American Airlines, one of the world’s largest commercial air carriers, has not experienced a fatal accident in nearly two decades. Despite this safety record, reports of potentially unsafe maintenance practices have raised concerns about the Federal Aviation Administration’s (FAA) oversight of the carrier’s maintenance programs. At the request of then-ranking members of the House Committee on Transportation and Infrastructure and its Aviation Subcommittee, we initiated this review. Specifically, we examined whether FAA ensures that American Airlines implemented effective corrective actions to address the root causes of maintenance problems and FAA’s oversight of American Airlines’ safety management systems (SMS).
What We Found
FAA lacks effective oversight controls to ensure American Airlines’ corrective actions for maintenance non-compliances addressed root causes.
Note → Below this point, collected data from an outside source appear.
Relaxed structures from a DFT study of interstitial W in LiTaO3 (R3c)

They can include metastable forms and reference structures, such as a clean host or a free molecule. Learned potentials proposed many of the starting structures, and made any amorphous part.

A periodic cell (Li16O48Ta16W, charge +4), relaxed in r2SCAN:
81
Lattice="5.1374 -8.8982 0 -5.1374 -8.8982 0 -5.1374 -2.9661 -9.201" pbc="T T T"
Li -7.667 -16.273 -9.195
Li -2.627 -16.3 -9.198
Li -5.121 -11.915 -9.194
Ta -7.648 -10.362 -8.516
Ta -2.621 -10.34 -8.513
Ta -5.154 -6.001 -8.517
Ta -5.14 -14.83 -8.363
O -4.23 -19.396 -7.584
O -1.639 -11.757 -7.582
O -4.411 -4.439 -7.585
O -4.121 -16.159 -7.469
O -6.797 -15.047 -7.468
O -1.613 -15.031 -7.481
O -4.492 -13.286 -7.47
O -6.727 -11.68 -7.483
O -4.237 -10.581 -7.518
O -1.936 -8.882 -7.487
O -7.043 -8.843 -7.515
O -4.135 -7.277 -7.515
Li -5.151 -17.735 -6.927
Li -7.652 -13.363 -6.924
Li -2.608 -13.388 -6.928
Li -5.137 -8.898 -6.829
Ta 0.002 -11.869 -6.587
Ta -2.532 -16.378 -6.193
Ta -5.111 -11.805 -6.192
Ta -2.641 -7.422 -6.191
O -3.578 -17.641 -5.186
O -3.217 -14.79 -5.216
O -6.135 -13.192 -5.215
O -0.977 -13.194 -5.185
O -3.495 -12.071 -5.177
O -0.667 -10.356 -5.181
O -5.766 -10.32 -5.199
O -3.592 -8.734 -5.199
O -6.059 -7.64 -5.194
O -0.928 -7.614 -5.209
O -3.217 -5.881 -5.189
O -3.503 -3.146 -5.186
Li -5.136 -14.827 -4.711
Li -7.615 -10.315 -4.57
Li -2.677 -10.339 -4.571
Li -5.122 -6.04 -4.577
W -0.005 -11.863 -4.094
Ta -2.702 -13.465 -3.908
Ta -0.037 -8.728 -3.903
Ta -2.409 -4.505 -3.906
Ta -5.141 -8.897 -3.85
O 0.841 -13.357 -3.022
O -1.717 -11.849 -3.019
O 0.869 -10.388 -3.016
O -1.67 -18.051 -2.923
O -1.584 -14.639 -2.894
O -4.269 -13.534 -2.89
O -4.083 -10.214 -2.922
O -1.613 -9.105 -2.89
O -4.52 -7.322 -2.929
O 0.692 -7.335 -2.893
O -1.563 -5.827 -2.889
O -1.946 -2.944 -2.902
Li -5.122 -11.813 -2.279
Li 2.603 -7.452 -2.273
Li -2.623 -7.418 -2.276
Li 0.002 -11.854 -1.691
Ta -0.031 -14.836 -1.554
Ta -2.56 -10.358 -1.552
Ta 2.582 -10.405 -1.552
Ta -0.001 -5.935 -1.538
O -3.579 -11.724 -0.672
O 1.908 -8.838 -0.674
O -3.475 -6.136 -0.669
O -1.017 -16.14 -0.627
O -0.604 -13.296 -0.571
O 1.543 -11.676 -0.569
O -0.941 -10.622 -0.563
O -3.201 -8.857 -0.616
O -0.978 -7.28 -0.599
O 1.648 -6.102 -0.594
O -0.682 -4.415 -0.602
O -0.935 -1.703 -0.616
Li -5.14 -8.898 -0.313

A periodic cell (Li16O48Ta16W, charge +2, atomic moments summing to 1.8 μB), relaxed in r2SCAN:
81
Lattice="5.1374 -8.8982 0 -5.1374 -8.8982 0 -5.1374 -2.9661 -9.201" pbc="T T T"
Li -7.692 -16.308 -9.185
Li -2.582 -16.304 -9.196
Li -5.137 -11.885 -9.185
Ta -7.645 -10.368 -8.522
Ta -2.62 -10.336 -8.516
Ta -5.157 -6.001 -8.521
Ta -5.144 -14.831 -8.357
O -4.219 -19.406 -7.601
O -1.64 -11.742 -7.593
O -4.425 -4.447 -7.594
O -4.146 -16.171 -7.455
O -1.632 -15.057 -7.506
O -6.8 -15.016 -7.456
O -4.472 -13.292 -7.466
O -6.697 -11.683 -7.506
O -4.235 -10.574 -7.518
O -1.949 -8.85 -7.513
O -7.045 -8.844 -7.522
O -4.138 -7.276 -7.517
Li -2.578 -13.382 -6.911
Li -7.677 -13.33 -6.894
Li -0.032 -8.87 -6.92
Li -5.138 -8.899 -6.833
Ta 0.001 -11.865 -6.549
Ta -2.554 -16.366 -6.176
Ta -5.113 -11.831 -6.172
Ta -2.619 -7.408 -6.173
O -0.988 -13.255 -5.26
O -0.724 -10.313 -5.265
O -3.438 -3.121 -5.264
O -3.57 -17.669 -5.197
O -3.218 -14.802 -5.214
O -6.124 -13.185 -5.21
O -3.474 -12.053 -5.194
O -5.759 -10.324 -5.195
O -3.589 -8.723 -5.194
O -6.067 -7.642 -5.192
O -0.939 -7.607 -5.207
O -3.243 -5.872 -5.198
Li -7.623 -10.336 -4.572
Li -2.649 -10.336 -4.594
Li -5.144 -6.018 -4.602
Li -0.004 -5.937 -4.611
W -0.003 -11.858 -4.046
Ta -2.596 -13.417 -3.924
Ta -0.05 -8.851 -3.925
Ta -2.505 -4.432 -3.922
Ta -5.141 -8.898 -3.841
O -1.661 -18.02 -2.906
O -1.566 -14.656 -2.902
O -4.218 -13.554 -2.925
O 0.853 -13.438 -2.925
O -1.804 -11.813 -2.934
O 0.948 -10.331 -2.927
O -4.114 -10.219 -2.902
O -1.636 -9.114 -2.901
O 0.643 -7.37 -2.928
O -4.501 -7.343 -2.91
O -1.573 -5.768 -2.921
O -1.935 -2.918 -2.908
Li -5.129 -11.855 -2.284
Li -2.583 -7.407 -2.296
Li 2.565 -7.428 -2.284
Li 0.013 -11.879 -1.682
Ta -0.006 -14.829 -1.555
Ta -2.559 -10.388 -1.556
Ta 2.561 -10.388 -1.551
Ta -0.001 -5.937 -1.622
O -3.57 -11.736 -0.654
O 1.896 -8.836 -0.656
O -3.468 -6.122 -0.653
O -1.015 -16.138 -0.625
O -0.933 -10.613 -0.551
O -3.195 -8.856 -0.622
O -0.992 -7.261 -0.632
O 1.64 -6.127 -0.631
O -0.654 -4.411 -0.636
O -0.933 -1.705 -0.618
O -0.616 -13.301 -0.549
O 1.557 -11.684 -0.547
Li -5.135 -8.9 -0.258

A periodic cell (Li16O48Ta16W), relaxed in r2SCAN:
81
Lattice="5.1374 -8.8982 0 -5.1374 -8.8982 0 -5.1374 -2.9661 -9.201" pbc="T T T"
Li -5.149 -11.837 -9.182
Li -7.677 -7.419 -9.185
Li -2.587 -7.443 -9.187
Ta -7.608 -10.354 -8.533
Ta -2.651 -10.308 -8.535
Ta -5.161 -6.042 -8.539
Ta -5.141 -14.831 -8.352
O -4.224 -19.407 -7.632
O -1.636 -11.748 -7.627
O -4.415 -4.453 -7.611
O -1.642 -15.086 -7.519
O -6.664 -11.679 -7.525
O -4.236 -10.576 -7.509
O -7.044 -8.844 -7.51
O -1.967 -8.827 -7.528
O -4.134 -7.278 -7.507
O -4.162 -16.181 -7.44
O -6.793 -14.996 -7.435
O -4.452 -13.308 -7.443
Li -2.551 -13.388 -6.892
Li -7.665 -13.308 -6.887
Li -0.051 -8.884 -6.903
Li -5.137 -8.898 -6.821
Ta 0.004 -11.871 -6.578
Ta -2.58 -16.346 -6.145
Ta -5.107 -11.861 -6.142
Ta -2.595 -7.391 -6.144
O -3.393 -2.991 -5.352
O -0.928 -13.332 -5.337
O -0.829 -10.35 -5.347
O -3.583 -17.698 -5.202
O -3.198 -14.799 -5.217
O -6.145 -13.158 -5.219
O -3.435 -12.045 -5.196
O -5.736 -10.324 -5.183
O -3.597 -8.702 -5.179
O -6.078 -7.657 -5.177
O -0.95 -7.643 -5.213
O -3.259 -5.841 -5.201
Li -5.146 -14.825 -4.611
Li -7.599 -10.315 -4.572
Li -2.671 -10.321 -4.584
Li -5.138 -6.041 -4.589
W 0.013 -11.86 -4.063
Ta -0.067 -9.045 -3.957
Ta -2.671 -4.305 -3.954
Ta -2.427 -13.347 -3.943
Ta -5.142 -8.898 -3.822
O -1.66 -18.003 -2.887
O -1.553 -14.69 -2.908
O -4.157 -13.566 -2.936
O 0.782 -13.457 -2.851
O -1.776 -11.763 -2.86
O 0.997 -10.382 -2.858
O -4.124 -10.23 -2.889
O -1.673 -9.123 -2.911
O -4.488 -7.35 -2.892
O 0.597 -7.434 -2.925
O -1.606 -5.701 -2.918
O -1.91 -2.885 -2.913
Li -5.114 -11.905 -2.305
Li -2.545 -7.373 -2.312
Li 2.514 -7.416 -2.293
Ta -0.013 -5.942 -1.792
Li -0.005 -11.864 -1.686
Ta -0.008 -14.828 -1.532
Ta -2.56 -10.377 -1.535
Ta 2.567 -10.394 -1.53
O -1.02 -7.244 -0.654
O -1.024 -16.153 -0.619
O -3.549 -11.742 -0.642
O 1.881 -8.854 -0.642
O -3.212 -8.842 -0.615
O 1.626 -6.159 -0.648
O -3.476 -6.099 -0.633
O -0.62 -4.411 -0.643
O -0.913 -1.705 -0.607
O -0.643 -13.3 -0.522
O 1.565 -11.705 -0.522
O -0.925 -10.59 -0.522
Li -5.141 -8.891 -0.201

A periodic cell (Li16O48Ta16W, charge +6), relaxed in r2SCAN:
81
Lattice="5.1374 -8.8982 0 -5.1374 -8.8982 0 -5.1374 -2.9661 -9.201" pbc="T T T"
Li -7.656 -7.472 -9.189
Ta -7.69 -10.394 -8.746
Ta -5.2 -14.894 -8.425
Ta -2.647 -10.291 -8.419
Ta -5.044 -5.917 -8.404
O -4.163 -19.559 -7.507
Li -5.092 -17.848 -7.474
O -4.516 -13.307 -7.457
O -6.706 -11.609 -7.49
O -7.174 -8.888 -7.492
O -4.196 -16.154 -7.377
O -6.827 -15.006 -7.431
O -1.624 -15.043 -7.444
O -1.605 -11.67 -7.447
O -4.224 -10.516 -7.359
O -1.896 -8.826 -7.44
O -4.136 -7.289 -7.435
O -4.459 -4.439 -7.35
Li -7.678 -13.282 -7.038
Li -5.228 -8.865 -7.046
Li -2.576 -13.342 -6.8
Li -7.783 -10.36 -6.4
Ta -2.503 -16.237 -6.246
Ta -5.125 -11.972 -6.244
Ta -0.137 -11.801 -6.247
Ta -2.562 -7.418 -6.204
O -3.198 -14.813 -5.172
O -6.213 -13.137 -5.155
O -1.013 -13.143 -5.179
O -3.549 -12.083 -5.167
O -6.073 -7.694 -5.162
O -3.377 -17.884 -5.056
O -6.104 -10.374 -5.073
O -0.589 -10.321 -5.119
O -3.532 -8.766 -5.148
O -0.936 -7.542 -5.121
O -3.276 -5.902 -5.149
O -3.383 -2.873 -5.067
Li -5.084 -14.757 -4.582
Li -0.089 -14.801 -4.641
Li -2.561 -10.457 -4.576
W 2.568 -10.383 -4.057
Ta -2.571 -13.347 -3.881
Ta -4.968 -8.815 -3.874
Ta -0.155 -8.769 -3.878
Ta -2.609 -4.639 -3.876
O -1.566 -14.666 -2.888
O -4.23 -13.559 -2.892
O 0.911 -13.505 -2.871
O -1.944 -11.81 -2.889
O -4.166 -10.234 -2.884
O -4.474 -7.358 -2.85
O 0.679 -7.38 -2.88
O -1.58 -5.788 -2.857
O -1.663 -18.075 -2.836
O 1.079 -10.194 -2.826
O -1.658 -9.092 -2.849
O -1.982 -2.863 -2.835
Li -0.04 -11.861 -2.289
Li -2.565 -7.416 -2.333
Li 2.557 -7.372 -2.256
Li 0.031 -2.973 -2.248
Ta -0.076 -14.802 -1.574
Ta -2.564 -10.452 -1.572
Ta 0.046 -5.863 -1.573
Ta 2.567 -10.379 -1.192
O -0.979 -7.265 -0.652
O -0.933 -10.624 -0.565
O -3.246 -8.869 -0.648
O -3.526 -6.104 -0.606
O -0.616 -4.382 -0.562
O -1.039 -16.11 -0.545
O -0.665 -13.305 -0.522
O -3.577 -11.712 -0.543
O 1.643 -6.119 -0.542
O 1.6 -11.76 -0.439
O 1.847 -8.841 -0.449
O -0.885 -1.617 -0.441
Li 0.021 -17.703 -0.005
Li -2.583 -13.338 -0.041
Li -0.073 -8.918 -0.034

A periodic cell (Li16O48Ta16W, charge +1, atomic moments summing to 0.9 μB), relaxed in r2SCAN:
81
Lattice="5.1374 -8.8982 0 -5.1374 -8.8982 0 -5.1374 -2.9661 -9.201" pbc="T T T"
Li -5.137 -11.872 -9.185
Li -2.564 -7.431 -9.179
Ta -7.642 -10.366 -8.526
Ta -2.635 -10.311 -8.519
Ta -5.15 -6.038 -8.537
Ta -5.142 -14.83 -8.354
O -4.231 -19.393 -7.613
O -1.637 -11.745 -7.622
O -4.435 -4.456 -7.591
O -1.629 -15.073 -7.501
O -4.465 -13.295 -7.458
O -6.697 -11.684 -7.513
O -4.239 -10.574 -7.514
O -7.041 -8.85 -7.52
O -1.96 -8.827 -7.531
O -4.129 -7.278 -7.507
O -4.15 -16.173 -7.446
O -6.795 -15.001 -7.447
Li -2.563 -13.377 -6.912
Li -7.691 -13.327 -6.881
Li -0.06 -8.861 -6.915
Li -5.124 -8.897 -6.829
Ta 0.001 -11.86 -6.57
Ta -2.558 -16.363 -6.173
Ta -5.124 -11.849 -6.16
Ta -2.599 -7.388 -6.142
O -0.859 -10.334 -5.348
O -3.411 -3.082 -5.319
O -3.567 -17.699 -5.214
O -3.208 -14.8 -5.214
O -6.131 -13.175 -5.206
O -0.967 -13.216 -5.241
O -3.477 -12.057 -5.191
O -5.751 -10.318 -5.191
O -3.598 -8.708 -5.187
O -6.076 -7.638 -5.18
O -0.942 -7.635 -5.22
O -3.247 -5.849 -5.189
Li -7.601 -10.324 -4.555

According to FAA guidance, FAA inspectors should collaborate with the air carrier to correctly identify and fix the root cause(s) of deviations or non-compliances. However, in 171 of 185 (92 percent) of cases we sampled, FAA inspectors accepted root cause analyses by the air carrier that did not identify the true root cause of the problem. Furthermore, FAA closed compliance actions before the air carrier implemented its corrective actions. FAA’s oversight controls are also not effective for evaluating if American Airlines’ SMS sufficiently assesses and mitigates risk. FAA requires American Airlines to use its SMS to determine the level of risk associated with maintenance non-compliances. However, we found that FAA inspectors did not routinely or consistently evaluate whether the carrier adequately and effectively assessed and rated risks. This is in part because FAA did not provide its inspectors with comprehensive training and tools for overseeing and evaluating the carrier’s SMS.
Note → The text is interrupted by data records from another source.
Relaxed structures from a DFT study of N on O's site in amorphous In-Zn oxide (In:Zn = 2:1)

They can include metastable forms and reference structures, such as a clean host or a free molecule. Learned potentials proposed many of the starting structures, and made any amorphous part.

A periodic cell (In48NO95Zn24, charge +1), relaxed in r2SCAN:
168
Lattice="13.0295 0 0 0 13.0295 0 0 0 13.0295" pbc="T T T"
In 7.215 11.329 0.017
In 9.018 6.413 0.137
O 0.527 11.872 0.127
O 0.105 2.38 0.214
O 10.954 5.461 0.34
O 9.363 2.76 0.402
N 6.847 6.568 0.589
O 0.411 6.782 0.598
In 2.111 2.374 0.722
Zn 1.756 5.374 0.769
O 3.324 6.7 0.809
O 10.117 8.162 0.876
O 4.226 2.025 0.996
In 8.005 1.321 1.14
O 5.04 9.824 1.113
In 12.511 10.367 1.053
Zn 4.783 0.168 1.249
In 12.442 0.593 1.224
Zn 2.187 12.004 1.217
In 1.791 8.263 1.434
In 6.991 4.478 1.514
In 10.719 3.784 1.633
In 6.513 8.405 1.612
O 7.858 10.115 1.629
O 6.616 12.633 1.616
In 11.711 6.881 1.815
O 1.489 0.729 1.918
O 2.371 4.073 2.006
O 11.568 11.867 2.074
O 8.897 5.123 2.163
O 12.772 8.785 2.327
O 2.145 10.238 2.271
O 6.765 2.462 2.427
O 11.47 2.017 2.463
Zn 9.35 9.048 2.572
Zn 4.755 2.862 2.651
O 3.863 12.339 2.706
In 3.953 6.296 2.772
O 5.411 4.757 2.891
O 11.873 5.019 2.905
O 8.876 0.43 3.032
In 4.288 10.27 3.006
O 7.884 7.846 3.164
O 2.114 7.227 3.28
O 5.045 8.049 3.265
In 7.577 11.65 3.326
O 10.559 7.647 3.483
Zn 2.564 0.516 3.558
Zn 10.518 11.889 3.602
Zn 2.337 3.826 3.917
O 3.427 2.224 3.964
In 9.031 6.202 3.981
O 9.29 10.495 4.04
Zn 1.626 10.729 4.119
In 10.487 1.698 4.21
O 6.121 10.414 4.241
In 7.323 1.754 4.346
In 12.193 8.581 4.41
O 8.918 3.01 4.562
O 3.59 5.381 4.704
In 6.549 8.322 4.73
O 1.408 12.544 4.742
In 12.167 4.711 4.931
O 3.52 10.457 4.954
O 11.209 12.967 5.043
In 5.587 4.907 5.136
O 6.992 12.884 5.126
O 7.168 6.242 5.163
In 1.817 6.483 5.224
O 12.773 6.745 5.291
O 0.738 9.549 5.33
O 5.881 2.876 5.408
O 1.248 4.338 5.44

FAA concurred with five and partially concurred with two of our seven recommendations to improve FAA’s oversight of American Airlines maintenance programs. We consider recommendations 1, 2, 4, and 6 resolved but open, pending completion of planned actions. However, we are asking FAA for additional information and to reconsider its actions for recommendations 3, 5, and 7.
No. 1 to FAA
Develop and implement root cause analysis training for inspectors more in line with training in the aviation industry.
No. 2 to FAA
Develop and implement a management control to ensure that inspectors maintain the link between the compliance action and the corrective action validation inspection within its inspection databases.
No. 3 to FAA
Develop and implement a management control to ensure inspectors require air carriers to provide written root cause analyses and that these analyses do not specifically identify human factors issues as root causes.
No. 4 to FAA
Develop and implement a management control to ensure that inspectors do not send compliance action close out letters until the corrective actions have been completed and validated.
No. 5 to FAA
Develop and implement a team inspection approach in order to periodically assess the air carrier's Safety Management System.
No. 6 to FAA
Develop and implement Safety Management System training for inspectors that is specifically designed to aid inspectors in evaluating air carrier risk assessments.
No. 7 to FAA
Revise the Safety Management Systems data collection tool to allow inspectors to perform more detailed reviews and accurately document the results of these reviews.